It seems like there will be more than enough to cover by the year’s end regarding issues both political and economic. As a recap, I took the time to compile a list of milestones that define the time/space continuum between January and April 2008.
At the start of January, the U.S. Presidential Elections was already under the media spotlight. The first dozen primaries served as a sorting process for the candidates, calling for some to declare their withdrawl and others to feel confident that they may in fact gain their party’s nomination. For the Democrats, its left Clinton and Obama warring with one up and until this very day and for Republicans, its left McCain with no contender for the nomination. With regards to major controversies, McCain has only been pestered with the question of actual citizenship (since he was born and raised on a military base near the Panama Canal), aside for the regular political rhetoric. But amongst the Democrats, both Clinton and Obama have had their share of major upsets. Clinton is still dealing with the ramifications of her Bosnia “sniper fire” contradiction and Obama has been trying to downplay his relationship to a pastor with inflammatory sermons. All the while, Ron Paul and Ralph Nader continue to go unnoticed but still remain in the race.

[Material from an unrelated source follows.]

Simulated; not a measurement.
{"material": "amorphous SiO₂/largely crystalline HfO₂ with an oxide layer of 75% Ga and 25% Ge", "family": "dipole layers between amorphous silica and largely crystalline hafnia", "design": {"dopant": "Ge", "codopant": "Ga", "share": 75}, "added_cations_1e14_per_cm2": {"Ga": 5.44, "Ge": 1.81}, "method": "Learned potentials made this structure. NEP89 quenched the two films, and PET-MAD relaxed them, and then, with every mass set to 25 u, melted the middle of the stack at 5000 K, held it at 3200 K for 4.5 ps, cooled it to 1400 K in 9 ps and then to 100 K, and relaxed it. r²SCAN at 500 eV (PAW, Γ point, dipole correction) then relaxed it for up to 12 steps, towards 0.12 eV/Å. Atoms tagged 0 stayed where the potentials put them, and those tagged 2 moved as one body. The undoped stacks' and crystalline oxides' values were calculated beforehand in the DFT code, with the same PAW files. A threshold shift is the vacuum step of a blank, which is the same stack with a layer of HfO₂, less this stack's.", "check_against_measurements": "This method missed its check: for six elements, differences between mean shifts were 0.32 V off, where 0.25 was allowed and predicting no change gives 0.44. That supports a large change's direction, and not its size. The other quantities are unchecked. No measured shift was compared for Ga. No measured shift was compared for Ge.", "limits": "There is no silicon channel, gate metal or fixed charge, and the layer was put at the interface by hand. The potentials have no explicit long-range electrostatics. PET-MAD's energies favour large dipoles more than r²SCAN's do, so it probably exaggerates differences between layers. The slab's free faces can set its gap. The melt's height is fixed by an assumed volume for each oxide, which the added thickness mostly repeats.", "note": "This is one small glass. Its step scatters from glass to glass by 0.6 to 1.2 V, depending on the layer, so only the mean of many is a prediction. A state's shares are as the DFT code divides it among the atoms, and another division would give other shares.", "zero_of_the_shifts": "The blank only adds HfO₂ to HfO₂, which should shift nothing, yet its vacuum step lies 0.26 ± 0.05 V from that of the stack with no layer, for an unknown cause. So the zero of these shifts is unsure by about that much, and those from the blank were mostly more negative than the measured ones.", "threshold_shift_of_all_cells_V": {"mean": 0.175, "standard_error": 0.072, "cells": 128, "mean_from_the_stack_with_no_layer": 0.44}, "r2SCAN": {"vacuum_step_hafnia_less_silica_eV": -1.618, "slab_gap_eV": 3.17, "highest_filled_state_shares": {"O": 0.95, "Si": 0.0, "Hf": 0.04, "Ga": 0.01, "Ge": 0.0}, "lowest_empty_state_shares": {"O": 0.56, "Si": 0.01, "Hf": 0.11, "Ga": 0.29, "Ge": 0.03}, "threshold_shift_V": 0.527, "largest_force_left_eV_per_angstrom": 0.119, "dopants": {"Ga": {"effective_coordination_number": 4.19, "oxygen_bond_angstrom": 1.901, "share_of_its_oxygens_on_Si": 0.1, "share_of_its_oxygens_on_Hf": 0.8}, "Ge": {"effective_coordination_number": 3.97, "oxygen_bond_angstrom": 1.739, "share_of_its_oxygens_on_Si": 0.71, "share_of_its_oxygens_on_Hf": 0.14}}, "Si_O_Si_bridges": 42, "oxygens_on_one_Si": 12, "O_O_bonds": 0}, "structure_from_the_learned_potentials": {"cell_angstrom": [10.5, 10.5, 29.0], "elements": "O O O Si O O Si Si O O O O O O Si O O Si Si O O O Si O O Si Si Si Si O O O Si Si O O O O O O O O O Si O Si O O O O O O Si Si Si O Si O Si O Si O O Si O Si Si O O O O O O O Hf Hf O O O Hf O O O Hf O Hf Hf O O O O Hf O Hf O O Hf O Hf O Hf O O Hf O Hf O O O O O O Hf O O O O Hf Hf Hf O O O O O Hf O Hf O O O Hf Hf Hf O O Hf O Hf O O O O O Ga O O Ga O O Ga Ga O O Ga O Ga O O Ge O O O O Ge", "tags": "010101000100110001111001111100000010100001110011001100111000000011110011212111122111122221111111211112222122122221112211222111121211211221221121111111111111111111111", "positions_angstrom": [[1.491, 1.993, 8.804], [1.084, 5.695, 11.737], [9.067, 2.102, 5.298], [3.974, 0.843, 14.025], [9.126, 8.83, 7.456], [9.852, 3.398, 11.539], [10.117, 4.784, 8.18], [3.852, 3.66, 6.467], [1.049, 8.034, 7.522], [4.678, 8.399, 10.271], [8.272, 7.332, 5.455], [5.706, 0.946, 8.025], [7.907, 1.9, 9.884], [0.401, 10.15, 8.712], [5.2, 6.271, 7.081], [8.322, 10.027, 5.26], [3.523, 3.583, 8.027], [1.068, 0.706, 9.668], [9.796, 6.566, 13.968], [1.115, 8.237, 12.046], [6.558, 8.655, 12.069], [2.605, 4.09, 5.554], [10.39, 8.672, 8.458], [1.811, 4.008, 10.203], [9.436, 6.907, 12.398], [9.092, 1.99, 11.058], [8.995, 10.36, 12.924], [0.436, 4.47, 10.901], [1.323, 4.971, 5.929], [8.034, 4.657, 5.652], [4.728, 7.453, 6.076], [4.507, 6.543, 8.529], [7.152, 0.854, 8.776], [3.943, 8.838, 6.371], [2.44, 7.247, 9.987], [4.949, 4.838, 6.377], [9.977, 5.016, 9.727], [9.481, 3.463, 7.476], [6.614, 1.457, 5.579], [8.233, 0.871, 7.557], [0.058, 4.29, 5.19], [7.153, 9.874, 9.486], [8.448, 5.888, 14.502], [3.724, 7.795, 9.156], [1.112, 4.947, 7.557], [1.286, 8.006, 5.91], [10.423, 1.132, 10.706], [3.712, 2.371, 10.286], [4.82, 10.1, 5.945], [6.773, 6.34, 7.342], [6.138, 4.35, 15.624], [10.114, 7.859, 9.842], [9.26, 3.594, 5.858], [5.319, 1.043, 6.434], [2.658, 3.033, 9.26], [4.141, 2.352, 14.517], [3.646, 0.948, 11.028], [9.29, 6.03, 7.54], [9.034, 8.709, 5.831], [0.013, 8.662, 5.182], [8.076, 6.075, 6.459], [2.578, 8.879, 5.521], [1.52, 6.485, 5.432], [8.101, 0.973, 5.934], [3.246, 0.947, 12.577], [2.103, 6.966, 11.561], [10.053, 8.072, 11.453], [9.182, 9.397, 11.643], [3.565, 8.89, 7.95], [4.25, 2.17, 6.038], [8.367, 5.088, 17.596], [8.414, 1.273, 12.372], [6.986, 5.39, 23.112], [4.73, 7.581, 19.283], [4.274, 5.627, 23.212], [6.444, 0.687, 17.702], [7.796, 4.16, 20.108], [10.224, 3.75, 18.947], [7.494, 2.399, 18.185], [4.39, 1.724, 23.251], [8.298, 0.276, 23.254], [1.913, 2.246, 17.64], [2.546, 3.807, 19.875], [3.957, 9.536, 19.212], [3.418, 5.371, 15.121], [7.055, 7.318, 22.426], [1.492, 3.583, 21.643], [5.352, 7.34, 23.645], [0.072, 3.508, 23.231], [7.994, 9.567, 14.021], [0.437, 1.911, 21.125], [7.362, 5.819, 16.073], [2.306, 8.953, 18.137], [1.328, 9.45, 14.552], [8.372, 1.382, 20.831], [0.599, 10.012, 19.94], [9.648, 9.098, 23.047], [0.054, 7.288, 19.881], [9.239, 5.666, 19.52], [2.481, 6.514, 20.0], [3.837, 2.338, 18.879], [8.114, 8.076, 23.818], [8.401, 6.2, 21.281], [9.264, 5.127, 22.806], [5.781, 1.974, 21.818], [6.464, 7.954, 18.247], [2.804, 2.134, 22.17], [4.984, 5.414, 21.397], [7.382, 9.761, 18.964], [2.42, 5.04, 22.649], [3.069, 0.016, 23.411], [8.573, 9.031, 21.337], [6.476, 3.896, 21.664], [5.178, 0.464, 10.948], [3.354, 9.381, 21.134], [2.678, 0.752, 19.492], [10.347, 6.787, 23.292], [4.263, 8.954, 22.881], [1.116, 0.324, 18.092], [9.055, 9.26, 16.082], [4.721, 3.675, 23.726], [5.582, 0.035, 23.372], [8.109, 3.314, 22.71], [3.524, 4.351, 17.723], [5.916, 5.787, 18.005], [4.193, 5.558, 19.369], [1.26, 5.843, 17.458], [9.475, 1.819, 22.588], [5.572, 7.647, 14.509], [0.296, 0.37, 23.199], [5.155, 0.764, 19.459], [4.369, 3.696, 15.902], [6.918, 0.134, 21.746], [9.33, 9.145, 19.443], [9.691, 0.74, 18.346], [2.967, 7.368, 23.107], [1.777, 0.238, 21.678], [8.09, 7.323, 19.148], [1.384, 6.845, 21.9], [5.888, 8.788, 21.478], [5.295, 3.701, 19.62], [0.119, 5.11, 21.209], [0.926, 8.814, 22.014], [5.227, 9.477, 17.54], [1.459, 3.971, 18.242], [2.956, 10.471, 14.9], [3.41, 6.89, 12.461], [1.418, 7.398, 18.634], [10.009, 8.514, 17.668], [7.503, 7.822, 16.464], [1.722, 6.067, 15.639], [9.068, 2.23, 19.24], [4.905, 2.088, 17.177], [0.523, 10.204, 16.157], [3.886, 6.966, 14.199], [10.119, 8.01, 14.736], [6.852, 4.105, 18.465], [7.734, 0.163, 16.337], [2.387, 7.734, 15.068], [5.959, 9.447, 10.665], [0.51, 5.592, 14.398], [10.41, 0.027, 13.63], [2.428, 0.102, 10.336], [5.397, 0.043, 13.96], [6.278, 9.065, 13.738]]}, "structure_after_r2SCAN": {"cell_angstrom": [10.5, 10.5, 29.0], "elements": "O O O Si O O Si Si O O O O O O Si O O Si Si O O O Si O O Si Si Si Si O O O Si Si O O O O O O O O O Si O Si O O O O O O Si Si Si O Si O Si O Si O O Si O Si Si O O O O O O O Hf Hf O O O Hf O O O Hf O Hf Hf O O O O Hf O Hf O O Hf O Hf O Hf O O Hf O Hf O O O O O O Hf O O O O Hf Hf Hf O O O O O Hf O Hf O O O Hf Hf Hf O O Hf O Hf O O O O O Ga O O Ga O O Ga Ga O O Ga O Ga O O Ge O O O O Ge", "tags": "010101000100110001111001111100000010100001110011001100111000000011110011212111122111122221111111211112222122122221112211222111121211211221221121111111111111111111111", "positions_angstrom": [[1.491, 1.993, 8.804], [1.033, 5.776, 11.767], [9.067, 2.102, 5.298], [3.828, 1.323, 14.161], [9.126, 8.83, 7.456], [9.824, 3.455, 11.516], [10.117, 4.784, 8.18], [3.852, 3.66, 6.467], [1.049, 8.034, 7.522], [4.783, 8.37, 10.254], [8.272, 7.332, 5.455], [5.706, 0.946, 8.025], [7.832, 1.984, 9.841], [0.508, 10.108, 8.757], [5.2, 6.271, 7.081], [8.322, 10.027, 5.26], [3.523, 3.583, 8.027], [1.027, 0.746, 9.716], [9.626, 6.952, 14.213], [1.026, 8.362, 11.98], [6.412, 8.909, 12.279], [2.605, 4.09, 5.554], [10.39, 8.672, 8.458], [1.784, 4.036, 10.22], [9.378, 7.114, 12.595], [9.01, 2.082, 11.019], [8.869, 10.556, 13.008], [0.419, 4.539, 10.918], [1.323, 4.971, 5.929], [8.034, 4.657, 5.652], [4.728, 7.453, 6.076], [4.507, 6.543, 8.529], [7.152, 0.854, 8.776], [3.943, 8.838, 6.371], [2.48, 7.307, 10.056], [4.949, 4.838, 6.377], [9.988, 5.073, 9.717], [9.481, 3.463, 7.476], [6.614, 1.457, 5.579], [8.233, 0.871, 7.557], [0.058, 4.29, 5.19], [7.12, 9.948, 9.6], [8.257, 6.327, 14.789], [3.755, 7.808, 9.177], [1.112, 4.947, 7.557], [1.286, 8.006, 5.91], [10.281, 1.169, 10.626], [3.738, 2.449, 10.236], [4.82, 10.1, 5.945], [6.773, 6.34, 7.342], [5.902, 4.792, 16.063], [9.974, 7.965, 9.888], [9.26, 3.594, 5.858], [5.319, 1.043, 6.434], [2.631, 3.071, 9.253], [3.997, 2.788, 14.786], [3.576, 1.148, 11.152], [9.29, 6.03, 7.54], [9.034, 8.709, 5.831], [0.013, 8.662, 5.182], [8.076, 6.075, 6.459], [2.578, 8.879, 5.521], [1.52, 6.485, 5.432], [8.101, 0.973, 5.934], [3.232, 1.518, 12.669], [2.024, 7.091, 11.62], [9.956, 8.203, 11.516], [9.073, 9.512, 11.793], [3.565, 8.89, 7.95], [4.25, 2.17, 6.038], [8.127, 5.605, 17.923], [8.306, 1.423, 12.343], [6.703, 5.913, 23.443], [4.442, 8.096, 19.596], [3.99, 6.15, 23.543], [6.186, 1.18, 18.018], [7.534, 4.663, 20.432], [9.967, 4.297, 19.285], [7.209, 2.916, 18.494], [4.107, 2.247, 23.582], [8.014, 0.798, 23.585], [1.615, 2.758, 17.959], [2.27, 4.337, 20.196], [3.673, 10.054, 19.536], [3.217, 5.828, 15.415], [6.772, 7.84, 22.756], [1.208, 4.106, 21.974], [5.069, 7.863, 23.976], [-0.212, 4.03, 23.562], [7.809, 9.961, 14.183], [0.153, 2.436, 21.456], [7.168, 6.266, 16.362], [2.013, 9.464, 18.439], [1.099, 9.915, 14.888], [8.083, 1.907, 21.163], [0.307, 10.526, 20.248], [9.365, 9.62, 23.378], [-0.223, 7.808, 20.159], [8.958, 6.197, 19.858], [2.212, 7.034, 20.339], [3.568, 2.845, 19.206], [7.831, 8.598, 24.149], [8.118, 6.723, 21.612], [8.981, 5.65, 23.136], [5.498, 2.496, 22.149], [6.173, 8.447, 18.54], [2.521, 2.656, 22.501], [4.701, 5.937, 21.728], [7.07, 10.269, 19.3], [2.136, 5.562, 22.98], [2.785, 0.539, 23.742], [8.29, 9.554, 21.668], [6.192, 4.418, 21.994], [5.032, 0.488, 11.109], [3.07, 9.912, 21.461], [2.389, 1.258, 19.787], [10.064, 7.31, 23.622], [3.98, 9.477, 23.212], [0.8, 0.843, 18.406], [8.751, 9.692, 16.316], [4.438, 4.197, 24.057], [5.298, 0.558, 23.702], [7.826, 3.837, 23.041], [3.29, 4.821, 18.031], [5.654, 6.293, 18.38], [3.929, 6.061, 19.7], [1.053, 6.362, 17.75], [9.192, 2.342, 22.919], [5.304, 8.126, 14.699], [0.013, 0.892, 23.53], [4.877, 1.275, 19.784], [4.126, 4.127, 16.2], [6.634, 0.657, 22.077], [9.021, 9.671, 19.758], [9.397, 1.297, 18.683], [2.684, 7.89, 23.438], [1.494, 0.76, 22.009], [7.801, 7.849, 19.47], [1.1, 7.367, 22.231], [5.605, 9.311, 21.809], [5.023, 4.204, 19.961], [-0.164, 5.639, 21.544], [0.642, 9.336, 22.345], [4.95, 9.985, 17.862], [1.194, 4.484, 18.554], [2.739, 10.944, 14.948], [3.252, 7.096, 12.638], [1.181, 7.894, 18.964], [9.663, 9.083, 17.958], [7.214, 8.263, 16.743], [1.53, 6.539, 15.925], [8.779, 2.79, 19.575], [4.606, 2.54, 17.497], [0.23, 10.715, 16.418], [3.651, 7.368, 14.374], [9.894, 8.416, 14.977], [6.576, 4.624, 18.786], [7.436, 0.582, 16.622], [2.184, 8.181, 15.267], [5.895, 9.543, 10.764], [0.349, 6.006, 14.674], [10.283, 0.3, 13.71], [2.325, 0.265, 10.579], [5.239, 0.489, 14.113], [6.073, 9.486, 13.887]]}, "run_times": ["melt and quench of 2 cells with the learned potential PET-MAD, 64 runs (165 atoms): 2,608 to 5,691 s each on 4 vCPUs (AMD EPYC, Intel Xeon).", "r²SCAN relaxation, 128 runs (165 atoms): 103 to 816 s each on 16 vCPUs (AMD EPYC, Intel Xeon).", "HSE06 single point, 4 runs (165 atoms): 396 to 759 s each on 16 vCPUs (AMD EPYC)."]}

On matters regarding economics, December ’07 and January ’08 were like day and night. The media started getting a hint a foreclosure rates, but those numbers were confirmed in late march sending a panic through the housing industry. Later onward, it was realized that those very same mortgage defaults had been bundled into financial instruments called Collateral Debt Obligations (CDOs) which were sold of to investors who really didn’t understand the risk entailed with those securities. In response, the Federal Reserve surprisingly lowered interest rates and tried to facilitate more liquidity. When a major investment bank by the name of Bear Stearns almost went bankrupt almost overnight, JP Morgan stepped in and bought it. That action and its approval by the Fed sent many economists debating it as necessary but also the worst policy decision ever made. And then came other write downs throughout the financial sector by large investment banks. They’ve only began to reckon with their investments in CDOs, that may not necessarily have rates of returns as they had originally expected. As for commodities, prices have sky rocketed especially amongst the popular ones like oil, copper, corn and etc.
Iraq is as it has been; a status quo on the surface but a slowly changing unit of measurement that may define the fate of the region in the long run.